The specific problem I'm trying to fix is that mod_dav_svn fails to
run a pre-lock hook script when you try to lock a filename with double
byte characters.  It never even gets to the point of trying to run the
script, it fails trying to build the command line because it can't
convert the filename from utf8 to the native encoding because the
locale is C and thus the native encoding is 7 bit ascii.  I'm having
trouble finding a work around for this that doesn't involve setting
the locale, although if there's anything obvious I'm missing I'd love
to hear it.

-garrett


Re: httpd and locales

2006-01-18 Thread André Malo
* Garrett Rooney wrote:

 The specific problem I'm trying to fix is that mod_dav_svn fails to
 run a pre-lock hook script when you try to lock a filename with double
 byte characters.  It never even gets to the point of trying to run the
 script, it fails trying to build the command line because it can't
 convert the filename from utf8 to the native encoding because the
 locale is C and thus the native encoding is 7 bit ascii.  I'm having
 trouble finding a work around for this that doesn't involve setting
 the locale, although if there's anything obvious I'm missing I'd love
 to hear it.

It doesn't belong here, but... I'm wondering why the path isn't passed as 
UTF-8. Why is it translated to the locale at all?
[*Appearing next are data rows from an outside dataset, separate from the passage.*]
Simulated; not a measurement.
{"formula": "Tl2CuMnS4", "space_group": "Fddd", "property": "Bader charges", "method": {"name": "r²SCAN, with Bader's analysis of the density", "program": "our DFT code", "known_error": "In our tests on over 100 crystals, our DFT code's and VASP's mean charges of an element differed by 0.01 e in the median, and by about 0.3 e at most, in perchlorates, where our DFT code's match a calculation with all the electrons."}, "notes": ["A Bader charge is not an oxidation state: in a salt it's usually smaller, and in an alloy it also counts how the atoms share the space.", "Our own script averages the atoms' charges, and gives any maximum of the density on a bond between two like atoms of a non-metal or metalloid to those atoms.", "The values leave out spin–orbit coupling.", "The remaining notes are on the crystal's structure and ground state.", "r²SCAN can choose the wrong magnetic order, or give one to a crystal that really has none."], "caution": "The crystal's structure or ground state is in some doubt; see the notes after the results.", "values": {"mean_charges_e": {"Tl": 0.67, "Cu": 0.58, "Mn": 1.14, "S": -0.76}, "mean_basin_volumes_Å3": {"Tl": 30.1, "Cu": 13.1, "Mn": 10.0, "S": 27.7}}, "structure": {"origin_choice": 2, "cell": {"a": 5.445, "b": 13.229, "c": 21.56}, "sites": [["Tl", "16g", 0.125, 0.125, 0.4438], ["Cu", "8a", 0.125, 0.125, 0.125], ["Mn", "8b", 0.125, 0.125, 0.625], ["S", "32h", 0.101, 0.2824, 0.9318]], "relaxed_in": "r²SCAN", "starting_structure": "a calculated one, made by putting other elements into a structure from the Materials Project or the Crystallography Open Database and relaxing it with the learned potential PET-OMat"}, "ground_state": {"method": "r²SCAN", "program": "our DFT code", "energy_above_hull_meV_per_atom": 54, "magnetic_order": "antiferromagnetic"}, "notes_on_the_results": {"notes": ["The remaining notes are on the crystal's structure and ground state.", "Without a U, the gap in r²SCAN of a compound with moments on an open d shell can be several times too narrow."]}, "run_times": {"this_property": ["Our DFT code, r²SCAN single point with Bader charges (16 atoms, 160 k-points, spin-polarised): 95 s on 16 vCPUs (Intel Xeon)."]}}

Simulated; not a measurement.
{"formula": "C11H14Cl2N2Sn", "space_group": "P-1", "property": "spin–orbit splittings at the band edges", "method": {"name": "r²SCAN with spin–orbit coupling", "program": "dft", "known_error": "In our tests on 11 semiconductors with no atom heavier than tellurium, r²SCAN's split-off energies were typically 5% under the measured ones (in Carrier and Wei, arXiv:cond-mat/0403409), while its gaps are usually too narrow, and its spin splittings have had only one test against measurement (Sakano et al., arXiv:1205.3005)."}, "notes": ["The bands, and so the gap, were made self-consistent with spin–orbit coupling, with no atom moved.", "The crystal has an inversion, which with time reversal keeps every level twofold, so no band's spins are split.", "Coordinates of k are in the reciprocal axes of the conventional cell.", "The remaining notes are on the crystal's structure and ground state.", "In a crystal of molecules, the gap in r²SCAN+rVV10 was typically 35 to 45% narrower than by G₀W₀ in our tests."], "structure": {"cell": {"a": 6.989, "b": 9.461, "c": 10.536, "alpha": 73.21, "beta": 89.84, "gamma": 77.73}, "sites": [["N", "2i", 0.0821, 0.377, 0.3246], ["N", "2i", 0.1761, 0.728, 0.8033], ["H", "2i", 0.0396, 0.1142, 0.8753], ["H", "2i", 0.0319, 0.3678, 0.9258], ["H", "2i", 0.1066, 0.3646, 0.4241], ["H", "2i", 0.1707, 0.4475, 0.2759], ["H", "2i", 0.2796, 0.2612, 0.9433], ["H", "2i", 0.2452, 0.6133, 0.4687], ["H", "2i", 0.2216, 0.4249, 1.0005], ["H", "2i", 0.2652, 0.7591, 0.5396], ["H", "2i", 0.3704, 0.9425, 0.947], ["H", "2i", 0.2949, 0.8412, 0.233], ["H", "2i", 0.4465, 0.697, 0.8938], ["H", "2i", 0.4295, 0.1815, 0.3925], ["H", "2i", 0.4767, 0.6148, 0.5391], ["H", "2i", 0.4713, 0.068, 0.652], ["Sn", "2i", 0.2426, 0.51, 0.7349], ["C", "2i", 0.007, 0.1824, 0.2346], ["C", "2i", 0.0778, 1.0052, 0.8569], ["C", "2i", 0.0631, 0.04, 0.2093], ["C", "2i", 0.1425, 0.2321, 0.3012], ["C", "2i", 0.1861, 0.3738, 0.9257], ["C", "2i", 0.2594, 0.9116, 0.8955], ["C", "2i", 0.3037, 0.7731, 0.8662], ["C", "2i", 0.2534, 0.9506, 0.2513], ["C", "2i", 0.3187, 0.6396, 0.5473], ["C", "2i", 0.3269, 0.1421, 0.3413], ["C", "2i", 0.3826, 0.0013, 0.3162], ["Cl", "2i", 0.1834, 0.3011, 0.6366], ["Cl", "2i", 0.3861, 0.5661, 0.1752]], "relaxed_in": "r²SCAN+rVV10", "starting_structure": "a measured one from the Crystallography Open Database"}, "values": {"r²SCAN_gap_without_the_coupling_eV": 2.83, "r²SCAN_gap_with_the_coupling_eV": 2.83, "valence_top_at": "near k = (0.33, 0.37, 0.23)", "conduction_bottom_at": "zone-boundary point k = (0, 0.5, 0)", "valence_spin_splitting_meV": 0, "valence_spin_splitting_coefficient_α_eV_Å": 0, "conduction_spin_splitting_meV": 0, "conduction_spin_splitting_coefficient_α_eV_Å": 0}, "ground_state": {"method": "r²SCAN+rVV10", "program": "dft", "energy_above_hull_meV_per_atom": 163, "magnetic_order": "none"}, "notes_on_the_results": {"notes": ["Without the coupling, neither edge is a threefold level that lies clear of the other bands, so no split-off energy is given.", "The remaining notes are on the crystal's structure and ground state.", "Its volume ends 6% smaller than in the measured structure from which it began. The calculation leaves out thermal and zero-point expansion."]}, "run_times": {"this_property": ["r²SCAN single point, 2 runs (60 atoms): 14 s (18 k-points) and 31 s (60 k-points) on 16 vCPUs (Intel Xeon).", "r²SCAN single point with band energies, 3 runs (60 atoms, 18 k-points): from 16 s (bands at 17 k-points) to 24 s (bands at 42 k-points) on 16 vCPUs, summing to 57 s.", "r²SCAN+SOC single point with band energies (60 atoms, 18 k-points, with a search for the band edges over many further k-points): 20 s on 16 vCPUs (AMD EPYC).", "Together these used 33 vCPU-minutes."]}}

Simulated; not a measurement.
{"formula": "Sr3GeI8", "space_group": "C222", "property": "Bader charges", "method": {"name": "r²SCAN+rVV10, with Bader's analysis of the density", "program": "our DFT code", "known_error": "In our tests on over 100 crystals, our DFT code's and VASP's mean charges of an element differed by 0.01 e in the median, and by about 0.3 e at most, in perchlorates, where our DFT code's match a calculation with all the electrons."}, "notes": ["Sites are numbered by element in the order of the structure's list, and are given only where an element's atoms differ by 0.05 e or more.", "A Bader charge is not an oxidation state: in a salt it's usually smaller, and in an alloy it also counts how the atoms share the space.", "Our own script averages the atoms' charges, and gives any maximum of the density on a bond between two like atoms of a non-metal or metalloid to those atoms.", "The values leave out spin–orbit coupling.", "The remaining notes are on the crystal's structure and ground state.", "The gap of a halide in r²SCAN+rVV10 is typically 25 to 35% too narrow, by our tests.", "With spin–orbit coupling a gap in r²SCAN+rVV10 is usually too narrow, so it needn't be nearer the real one than the gap without."], "values": {"mean_charges_e": {"Sr": 1.54, "Ge": 0.78, "I": -0.67}, "charges_of_unlike_sites_e": {"I1": -0.77, "I2": -0.64, "I3": -0.64}, "mean_basin_volumes_Å3": {"Sr": 20.3, "Ge": 19.8, "I": 55.2}}, "structure": {"cell": {"a": 9.111, "b": 12.849, "c": 9.162}, "sites": [["Sr", "2a", 0, 0, 0], ["Sr", "4k", 0.25, 0.25, 0.7467], ["Ge", "2d", 0, 0, 0.5], ["I", "4g", 0, 0.2547, 0], ["I", "4h", 0, 0.235, 0.5], ["I", "8l", 0.2394, -0.0032, 0.7324]], "relaxed_in": "r²SCAN+rVV10", "starting_structure": "a calculated one from the Alexandria database"}, "ground_state": {"method": "r²SCAN+rVV10", "program": "our DFT code", "energy_above_hull_meV_per_atom": 47, "magnetic_order": "none"}, "notes_on_the_results": {"notes": ["The basins leave out 3% of the cell, where the density is under 0.001 electrons per bohr³."]}, "run_times": {"this_property": ["Our DFT code, r²SCAN+rVV10 single point with Bader charges (12 atoms, 72 k-points): 94 s on 4 vCPUs (Intel Xeon)."]}}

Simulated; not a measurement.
{"formula": "Ga6Ge5", "space_group": "R-3c", "property": "Bader charges", "method": {"name": "r²SCAN, with Bader's analysis of the density", "program": "our DFT code", "known_error": "In our tests on over 100 crystals, our DFT code's and VASP's mean charges of an element differed by 0.01 e in the median, and by about 0.3 e at most, in perchlorates, where our DFT code's match a calculation with all the electrons."}, "notes": ["Sites are numbered by element in the order of the structure's list, and are given only where an element's atoms differ by 0.05 e or more.", "A Bader charge is not an oxidation state: in a salt it's usually smaller, and in an alloy it also counts how the atoms share the space.", "Our own script averages the atoms' charges, and gives any maximum of the density on a bond between two like atoms of a non-metal or metalloid to those atoms.", "Electrons between the atoms, as in an electride, count as an atom's unless the density has a maximum there."], "caution": "The crystal's structure or ground state is in some doubt; see the notes after the results.", "structure": {"cell": {"a": 11.496, "c": 11.593}, "sites": [["Ga", "36f", 0.0787, 0.2393, 0.4061], ["Ge", "12c", 0, 0, 0.1442], ["Ge", "18e", 0.3564, 0, 0.25]], "relaxed_in": "r²SCAN", "starting_structure": "a guess, made by putting other elements into another crystal's structure, and relaxing or resizing it with learned potentials"}, "values": {"mean_charges_e": {"Ga": 0.34, "Ge": -0.4}, "charges_of_unlike_sites_e": {"Ge1": -0.22, "Ge2": -0.53}, "mean_basin_volumes_Å3": {"Ga": 17.8, "Ge": 22.9}}, "ground_state": {"method": "r²SCAN", "program": "our DFT code", "energy_above_hull_meV_per_atom": 70, "magnetic_order": "none"}, "notes_on_the_results": {"notes": ["The remaining notes are on the crystal's structure and ground state.", "The ground state's bands, in r²SCAN, touch or overlap only slightly, and that functional can close a real gap."]}, "run_times": {"this_property": ["Our DFT code, r²SCAN single point with Bader charges (22 atoms, 100 k-points): 44 s on 4 vCPUs (AMD EPYC)."]}}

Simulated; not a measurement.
{"formula": "Hf4CuInC2", "space_group": "P-6m2", "property": "Bader charges", "method": {"name": "r²SCAN, with Bader's analysis of the density", "program": "our DFT code", "known_error": "In our tests on over 100 crystals, our DFT code's and VASP's mean charges of an element differed by 0.01 e in the median, and by about 0.3 e at most, in perchlorates, where our DFT code's match a calculation with all the electrons."}, "notes": ["A Bader charge is not an oxidation state: in a salt it's usually smaller, and in an alloy it also counts how the atoms share the space.", "Our own script averages the atoms' charges, and gives any maximum of the density on a bond between two like atoms of a non-metal or metalloid to those atoms.", "Electrons between the atoms, as in an electride, count as an atom's unless the density has a maximum there.", "The values leave out spin–orbit coupling."], "values": {"mean_charges_e": {"Hf": 1.66, "Cu": -1.23, "In": -0.94, "C": -2.24}, "mean_basin_volumes_Å3": {"Hf": 13.8, "Cu": 21.0, "In": 27.3, "C": 14.0}}, "structure": {"cell": {"a": 3.286, "c": 14.081}, "sites": [["Hf", "2g", 0, 0, 0.3236], ["Hf", "2h", "1/3", "2/3", 0.1443], ["Cu", "1a", 0, 0, 0], ["In", "1d", "1/3", "2/3", 0.5], ["C", "2i", "2/3", "1/3", 0.238]], "relaxed_in": "r²SCAN", "starting_structure": "a calculated one from the Open Quantum Materials Database"}, "ground_state": {"method": "r²SCAN", "program": "our DFT code", "energy_above_hull_meV_per_atom": 105, "magnetic_order": "none"}, "run_times": {"this_property": ["Our DFT code, r²SCAN single point with Bader charges (8 atoms, 900 k-points): 40 s on 4 vCPUs (AMD EPYC)."]}}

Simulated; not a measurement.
{"formula": "MgTiN2", "space_group": "Pnma", "property": "spin–orbit splittings at the band edges", "method": {"name": "r²SCAN with spin–orbit coupling", "program": "dft", "known_error": "In our tests on 11 semiconductors with no atom heavier than tellurium, r²SCAN's split-off energies were typically 5% under the measured ones (in Carrier and Wei, arXiv:cond-mat/0403409), while its gaps are usually too narrow, and its spin splittings have had only one test against measurement (Sakano et al., arXiv:1205.3005)."}, "notes": ["The bands, and so the gap, were made self-consistent with spin–orbit coupling, with no atom moved.", "The crystal has an inversion, which with time reversal keeps every level twofold, so no band's spins are split."], "structure": {"cell": {"a": 6.073, "b": 4.258, "c": 7.077}, "sites": [["Mg", "4c", 0.0839, 0.25, 0.1198], ["Ti", "4c", 0.0772, 0.25, 0.6282], ["N", "4c", 0.4031, 0.25, 0.64], ["N", "4c", 0.4294, 0.25, 0.1117]], "relaxed_in": "r²SCAN", "starting_structure": "a calculated one from the Materials Project"}, "values": {"r²SCAN_gap_without_the_coupling_eV": 0.93, "r²SCAN_gap_with_the_coupling_eV": 0.93, "valence_top_at": "Γ", "conduction_bottom_at": "Γ", "valence_spin_splitting_meV": 0, "valence_spin_splitting_coefficient_α_eV_Å": 0, "conduction_spin_splitting_meV": 0, "conduction_spin_splitting_coefficient_α_eV_Å": 0}, "ground_state": {"method": "r²SCAN", "program": "dft", "energy_above_hull_meV_per_atom": 36, "magnetic_order": "none"}, "notes_on_the_results": {"notes": ["Without the coupling, neither edge is a threefold level that lies clear of the other bands, so no split-off energy is given.", "The remaining notes are on the crystal's structure and ground state.", "The crystal lies 36 meV per atom above another structure of this formula, one from the Materials Project in space group R-3m.", "At its size, the gap in r²SCAN is typically 20 to 40% too narrow, by our tests, and can be under half the real one."]}, "run_times": {"this_property": ["r²SCAN+SOC single point with band energies (16 atoms, 90 k-points, with a search for the band edges over many further k-points): 9 s on 16 vCPUs (AMD EPYC)."]}}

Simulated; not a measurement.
{"formula": "B6As", "space_group": "R-3m", "property": "self-trapping of a carrier as a small polaron", "of": {"carrier": "hole"}, "method": {"name": "r²SCAN supercell at one k-point, searched from several distortions in PBEsol, with the carrier's self-interaction avoided by taking its energy from an orbital of the distorted, neutral cell and its forces from a run with a twentieth of it, and corrected for the cell's size", "program": "VASP 6.6.1, with our DFT code for the permittivities, and pydefect 0.10.1 for the correction", "known_error": "In 34 cases in oxides and halides, of which only three were free holes, it agreed with measurement on whether a carrier traps itself."}, "notes": ["A starting distortion around a single atom was calculated for B and As.", "The remaining notes are on the crystal's structure and ground state.", "The gap in r²SCAN is typically 20 to 30% too narrow, by our tests."], "values": {"trapping_energy_eV": 0.0}, "structure": {"cell": {"a": 6.132, "c": 11.896}, "sites": [["B", "18h", 0.1033, 0.8967, 0.3816], ["B", "18h", 0.1503, 0.8497, 0.5279], ["As", "6c", 0, 0, 0.1004]], "relaxed_in": "r²SCAN", "starting_structure": "a calculated one from the Materials Project"}, "ground_state": {"method": "r²SCAN", "program": "our DFT code", "energy_above_hull_meV_per_atom": 0, "magnetic_order": "none"}, "notes_on_the_results": {"notes": ["The supercell has 112 atoms, and its images lie 10.6 Å apart. In that cell, at one mean-value k-point, away from Γ, VASP relaxed seven starting distortions with PBEsol, and then with r²SCAN the lowest that stayed localised and the likeliest that didn't. In r²SCAN, at that k-point, the undistorted cell's highest filled orbital is 77% on B and 23% on As, counting only what lies within spheres about the atoms. The hole's level is the energy of the highest filled orbital of the distorted, neutral cell.", "A localised hole is only metastable, and costs 0.07 eV more than a free one at the valence-band top. So the trapping energy is given as 0, though that cost is within this method's error. Its level lies 0.23 eV above that edge, and the distortion costs 0.30 eV.", "12% of its orbital is on one B, with 34% in all on three more B, up to 5.3 Å away. The first B's 6 bonds to B, of 1.78 to 1.90 Å, change by between −0.04 and +0.13 Å.", "These energies already include pydefect's correction for the cell's small size, mostly for the ions' polarisation beyond it. It lowers the hole's energy by 0.02 eV and deepens its level by 0.04 eV, but those parts depend on the supercell, and only the totals belong to the crystal. The correction uses a high-frequency permittivity of 7.4 to 7.5 by axis, and a static permittivity of 7.5 to 8.2 by axis."]}, "run_times": {"this_property": ["Our DFT code, r²SCAN single point (14 atoms, 80 k-points): 4 s on 4 vCPUs (AMD EPYC 9R14).", "Our DFT code, r²SCAN DFPT Γ-point phonons, permittivity and Born charges with their ground state (14 atoms, 5×5×5 k-mesh, further k-points of its own for the field's response): 18 s on 16 vCPUs (AMD EPYC).", "pydefect, finite-size charge corrections, 2 runs: 3 to 5 s each on 4 vCPUs (AMD EPYC)."]}}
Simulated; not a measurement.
{"formula": "YMg", "space_group": "Cmmm", "property": "magnetic ground state among collinear orders", "method": {"name": "r²SCAN", "program": "dft", "known_error": "On metals with no moment on V to Ni or in an f shell in our tests, it told rightly whether a magnet has a net moment or is an antiferromagnet in 4 of 7, gave moments to 7 of 18 that have no magnetic order, and made weak magnets' moments several times too large. Its competing phases and elements may have used any of our builds. Put on one zero, their energies agreed within 0.13 meV per atom in nine of ten, but about one magnetic run in fifty ended in another state."}, "notes": ["The moments are spins alone, and a site's is that within a sphere whose radius is about 0.4 of its atom's shortest bond.", "A label such as Y3 counts that element's sites, in the structure's order.", "r²SCAN can give a metal moments that are too large, or that the real one lacks, and can choose the wrong order."], "caution": "Some of these results are doubtful; see the notes after them.", "structure": {"cell": {"a": 5.209, "b": 20.677, "c": 5.178}, "sites": [["Y", "2a", 0, 0, 0], ["Y", "4i", 0, 0.1927, 0], ["Y", "4j", 0, 0.3119, 0.5], ["Mg", "2c", 0.5, 0, 0.5], ["Mg", "4i", 0, 0.4103, 0], ["Mg", "4j", 0, 0.0895, 0.5]], "relaxed_in": "r²SCAN", "starting_structure": "a calculated one from the Open Quantum Materials Database"}, "values": {"magnetic_order": "antiferromagnetic", "kind_of_order_is_decided_in_this_method": true, "net_moment_μB_per_formula_unit": 0.0, "site_moments_μB": {"Y3": [0.26, -0.26]}, "list_of_orders": [{"order": "the ground state's order (spins opposed in half of the Y3–Y3 pairs at 5.18 Å and all at 7.85 Å)", "energy_meV_per_magnetic_atom": -13.4}, {"order": "spins opposed in half of the Y3–Y3 pairs at 5.18 Å and none at 7.85 Å", "energy_meV_per_magnetic_atom": -10.4}, {"order": "parallel spins (0.3 μB on Y)", "energy_meV_per_magnetic_atom": 0}]}, "ground_state": {"method": "r²SCAN", "program": "dft", "energy_above_hull_meV_per_atom": 42}, "notes_on_the_results": {"notes": ["By their coarse meshes of k-points, the list's energies can be several meV off.", "The crystal lies 42 meV per atom above another structure of this formula, a measured one (COD 1539461) in space group Pm-3m.", "Spins are parallel out to 3.65 Å, and opposed in all of the Y3–Y3 pairs at 5.18 Å and in none at 5.21 Å.", "This is the lowest state found from 24 collinear starts. The list's distances and energies, per magnetic atom, are from rougher runs with fewer k-points, on the structure relaxed from parallel spins. With the two compared states relaxed and with the full k-points, this state lies 18.1 meV per magnetic atom below parallel spins. The list leaves out further states, from +10.2 up. The atoms that count as magnetic here are 2/5 of the Y."]}}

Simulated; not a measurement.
{"formula": "Cs2Zr(AsO4)2", "space_group": "P-3", "property": "Bader charges", "method": {"name": "r²SCAN, with Bader's analysis of the density", "program": "our DFT code", "known_error": "In our tests on over 100 crystals, our DFT code's and VASP's mean charges of an element differed by 0.01 e in the median, and by about 0.3 e at most, in perchlorates, where our DFT code's match a calculation with all the electrons."}, "notes": ["A Bader charge is not an oxidation state: in a salt it's usually smaller, and in an alloy it also counts how the atoms share the space.", "Our own script averages the atoms' charges, and gives any maximum of the density on a bond between two like atoms of a non-metal or metalloid to those atoms.", "The remaining notes are on the crystal's structure and ground state.", "The gap in r²SCAN is typically 20 to 30% too narrow, by our tests."], "structure": {"cell": {"a": 5.496, "c": 9.89}, "sites": [["Cs", "2d", "1/3", "2/3", 0.3512], ["Zr", "1a", 0, 0, 0], ["As", "2d", "1/3", "2/3", 0.8222], ["O", "2d", "1/3", "2/3", 0.654], ["O", "6g", 0.0886, 0.3449, 0.8784]], "relaxed_in": "r²SCAN", "starting_structure": "a guess, made by putting other elements into another crystal's structure, and relaxing or resizing it with learned potentials"}, "values": {"mean_charges_e": {"Cs": 0.89, "Zr": 2.79, "As": 2.85, "O": -1.28}, "mean_basin_volumes_Å3": {"Cs": 36.4, "Zr": 10.1, "As": 7.6, "O": 17.6}}, "ground_state": {"method": "r²SCAN", "program": "our DFT code", "energy_above_hull_meV_per_atom": 0, "magnetic_order": "none"}, "notes_on_the_results": {"notes": ["The basins leave out 8% of the cell, where the density is under 0.001 electrons per bohr³."]}, "run_times": {"this_property": ["Our DFT code, r²SCAN single point with Bader charges (13 atoms, 196 k-points): 29 s on 4 vCPUs (Intel Xeon)."]}}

It's all happening within 
the svn file system, so I'd really expect to get utf-8 and would consider 
locale translation as a bug.

nd
-- 
Das Verhalten von Gates hatte mir bewiesen, dass ich auf ihn und seine
beiden Gefährten nicht zu zählen brauchte -- Karl May, Winnetou III

Im Westen was neues: http://pub.perlig.de/books.html#apache2


Re: httpd and locales

2006-01-18 Thread Garrett Rooney
On 1/18/06, André Malo [EMAIL PROTECTED] wrote:
 * Garrett Rooney wrote:

  The specific problem I'm trying to fix is that mod_dav_svn fails to
  run a pre-lock hook script when you try to lock a filename with double
  byte characters.  It never even gets to the point of trying to run the
  script, it fails trying to build the command line because it can't
  convert the filename from utf8 to the native encoding because the
  locale is C and thus the native encoding is 7 bit ascii.  I'm having
  trouble finding a work around for this that doesn't involve setting
  the locale, although if there's anything obvious I'm missing I'd love
  to hear it.

 It doesn't belong here, but... I'm wondering why the path isn't passed as
 UTF-8. Why is it translated to the locale at all? It's all happening within
 the svn file system, so I'd really expect to get utf-8 and would consider
 locale translation as a bug.

Well, I imagine that the assumption is that any hook script is going
to be using the actual locale specified in LANG/LC_ALL/etc env
variables, so if we don't translate to that locale it'll get rather
confused by utf8 data in its command line.  As a general rule svn
translates from native - utf8 on input and from utf8 - native for
output.  Ironically, if the LANG/LC_ALL/etc env vars were being
followed by httpd this translation would be a noop, since the system
uses a utf8 locale...

-garrett